Wednesday, May 20, 2015

Facebook and the Whole Picture

I have read countless blogs/post about how what we see of people's lives via facebook or their blog is not the whole picture. Some chalk it up to dishonesty or trying to impress others, but at least for me that is not the real issue.

I am a big fan of transparency and believe that we can help each other by sharing our faults and failures and what has and hasn't worked in our lives. And I am more than happy to share with you when I screw things up and God uses my failures to show me something, hoping someone else finds it helpful. But the line gets drawn when it comes to my kids. I am more than happy to share their successes via facebook or the blog because I want them to know I am proud of them and what they have accomplished. And I want others to share in that too.
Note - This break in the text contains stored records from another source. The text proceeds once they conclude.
Calculated properties

Crystal  Space group  Theory  Result  observed
Ag2CO3  P21/m, No. 11  HSE06  calculated direct band gap 2.67 eV  -
Y2RuO6  P21/c, No. 14  HSE06  calculated direct band gap 1.35 eV  -
CaBeGe2As4  I-4, No. 82  B3LYP  calculated direct band gap 1.18 eV; calculated E_g (with SOC) 1.08 eV; ρ_calc 4.08 g/cc; formation energy ΔE_cp relative to the most competing phases 203 meV atom⁻¹  -
ordered Ga0.25Al0.75N  Pm, No. 6  HSE06  calculated direct band gap 4.93 eV; calculated E_g (with SOC) 4.92 eV  Ga0.25Al0.75N (alloy, wurtzite, P63mc): band gap 5.25 eV (film, 300 K, deep-UV photoluminescence); Ga0.25Al0.75N (alloy, P63mc): band gap 5.2 eV (film, doped, 295 K, photoluminescence)
AsIO5  C2/c, No. 15  HSE06  calculated direct band gap 3.41 eV; ρ_calc 5.68 g/cc; formation energy ΔE_cp relative to the most competing phases 189 meV atom⁻¹  -
In2GeS  I-42d, No. 122  HSE06  calculated direct band gap 0.62 eV  -
BaSrTa2O7  Immm, No. 71  HSE06  calculated direct band gap 4.21 eV  -
BaSi4O9  P-6c2, No. 188  HSE06  calculated direct band gap 6.40 eV; ρ_calc 3.80 g/cc; formation energy ΔE_cp relative to the most competing phases 25 meV atom⁻¹  -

First-principles data

r2SCAN predicts that an O atom (bonded to 1 In, 1 Ga and 2 Zn; 3.79 Å from the defect) at an O vacancy (charge +2; the missing O was bonded to 1 Ga and 2 Zn; nearest metals Zn at 2.3 Å, Ga at 2.3 Å, Ga at 3.0 Å, Zn at 3.2 Å and Ga at 3.8 Å) in low-density amorphous InGaZnO4 (5.53 g/cm³) (remark: not checked against measurements; a learned potential made the glass; includes a lasting rearrangement of the glass; without the cell's charged background, about 0.2 eV higher per unit of positive charge; with the core hole its sign may differ) has an initial-state O 1s core-level binding energy shift relative to the O average in the defect-free film of 0.14 eV and a ΔE_B(O 1s, initial state) with respect to the same site in the defect-free cell of 0.13 eV.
Task: estimate the r²SCAN result for an O atom (bonded to 2 In, 1 Ga and 1 Zn; 3.21 Å from the defect) at interstitial H (charge -1; as a hydroxyl; nearest metals Ga at 2.4 Å, Ga at 2.5 Å, Ga at 2.7 Å, In at 2.8 Å and Ga at 2.9 Å) in amorphous InGaZnO4 (remark: such values missed their lab check; a learned potential made the glass; it may ionize in a larger cell; metals trap two of the electrons, and in HSE06 such forms are almost never as stable as charge +1; the sign means little, as η is near 1).
Answer: ¹⁷O C_Q 2.08 MHz and η (EFG) 0.92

However, as a parent, I am not going to hang up my kids' dirty laundry for the world to see. They expect me to protect them, to support them, and not set them up to be ridiculed or embarrassed. I would think this is why facebook/blogs don't paint the whole picture and make things appear better than they are. Not because we are being dishonest, but because our kids have a right to fail in private, to struggle personally and not publicly. If/when they want to share their struggles and subsequent successes, they are free to do that, but I am not making that call for them.

I admit that sometimes I share some of the struggles my kids face, in at least a vague sense so that you (and my family that doesn't live close to us) can know what's going on and pray, but I mostly keep it one sided from my perspective and how I am handling and dealing with the parenting side and leave a lot of the details out. I am very careful in what I share for these exact reasons.